I need to find out the relative positions to each other a straight line, first I'm trying to check if they are coplanar but I get an unknown variable.
Can anyone help me on how to solve this part of the resolution?
$r1: x + 3 = \dfrac{2y - 4}4 = \dfrac{z - 1}3 = \lambda$
$r1: x + 3 = \dfrac{y - 2}2 = \dfrac{z - 1}3 = \lambda$
$r1: (x, y, z) = (-3, 2, 1) + \lambda(a, b, c)$
$r2: x = (0, 2, 2) + \lambda(1, 1, -1)$
Checks if are coplanar
$\vec{v_1}\cdot (\vec{v_2} \times \vec{u}) = \begin{vmatrix} a & b & c \\ 1 & 1 & -1 \\ -3 & 0 & 1 \end{vmatrix} = 0?$
Firstly, to correct some things.
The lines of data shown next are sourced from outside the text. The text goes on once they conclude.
Relaxed crystal structures

TaNbC2 (P63/mmc), relaxed in r2SCAN:
{"group": "P6_3/mmc", "cell": {"a": 3.107, "c": 11.191}, "sites": [["Ta", "2a", 0, 0, 0], ["Nb", "2b", 0, 0, 0.25], ["C", "4f", "1/3", "2/3", 0.1198]]}

Hf32C31 (Pm-3m), relaxed in r2SCAN:
{"group": "Pm-3m", "cell": {"a": 9.283}, "sites": [["Hf", "6e", 0.2592, 0, 0], ["Hf", "12h", 0.2517, 0.5, 0], ["Hf", "6f", 0.2503, 0.5, 0.5], ["Hf", "8g", 0.2496, 0.2496, 0.2496], ["C", "3d", 0.5, 0, 0], ["C", "3c", 0, 0.5, 0.5], ["C", "1b", 0.5, 0.5, 0.5], ["C", "12i", 0, 0.2488, 0.2488], ["C", "12j", 0.5, 0.25, 0.25]]}

UTaC2 (R-3m), relaxed in r2SCAN:
{"group": "R-3m", "cell": {"a": 3.245, "c": 17.025}, "sites": [["Ta", "3a", 0, 0, 0], ["U", "3b", 0, 0, 0.5], ["C", "6c", 0, 0, 0.2597]]}

PaTaC2 (R-3m), relaxed in r2SCAN:
{"group": "R-3m", "cell": {"a": 3.304, "c": 16.986}, "sites": [["Ta", "3a", 0, 0, 0], ["Pa", "3b", 0, 0, 0.5], ["C", "6c", 0, 0, 0.2606]]}

PaTaC2 (Pnma), relaxed in r2SCAN:
{"group": "Pnma", "cell": {"a": 5.824, "b": 3.364, "c": 11.241}, "sites": [["Pa", "4c", 0.0837, 0.25, 0.1408], ["Ta", "4c", 0.4146, 0.25, 0.8955], ["C", "4c", 0.1613, 0.25, 0.755], ["C", "4c", 0.2418, 0.25, 0.4924]]}

UTaC2 (Pnma), relaxed in r2SCAN:
{"group": "Pnma", "cell": {"a": 5.768, "b": 3.301, "c": 11.219}, "sites": [["U", "4c", 0.0836, 0.25, 0.141], ["Ta", "4c", 0.4156, 0.25, 0.8958], ["C", "4c", 0.1624, 0.25, 0.7546], ["C", "4c", 0.2471, 0.25, 0.4939]]}

UTaC2 (P63/mmc), relaxed in r2SCAN:
{"group": "P6_3/mmc", "cell": {"a": 3.219, "c": 11.381}, "sites": [["Ta", "2a", 0, 0, 0], ["U", "2d", "1/3", "2/3", 0.75], ["C", "4f", "1/3", "2/3", 0.111]]}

The first vector equation is: $$r_1: (x,y,z) = \underbrace{(-3,2,1)}_{P_1} +\lambda \cdot \underbrace{(1,2,3)}_{\mathbf a}, \quad \lambda \in \mathbb R.$$
I suppose that the second vector equation is: $$r_2 : (x,y,z) = \underbrace{(0,2,2)}_{P_2} + \lambda \cdot \underbrace{(a,b,c)}_{\mathbf b}, \quad \lambda \in \mathbb R.$$
That is: $$\begin{vmatrix} -3 & 0 & -1 \\ 1 & 2 & 3 \\ a & b & c\end{vmatrix}=0.$$
The above zero determinant implies that all the rows are linearly dependent, thus we have that $(a,b,c)$ can be written as a linear combination of the $2$ other rows, i.e. $$(a,b,c) = \mu \cdot (-3,0,-1) + \nu \cdot (1,2,3),\quad \mu, \nu \in \mathbb R.$$
So, you can consider any $\mu$ and $\nu $ you want (of course it cannot hold $\mu= \nu =0)$, therefore you can define all of $a,b,c$.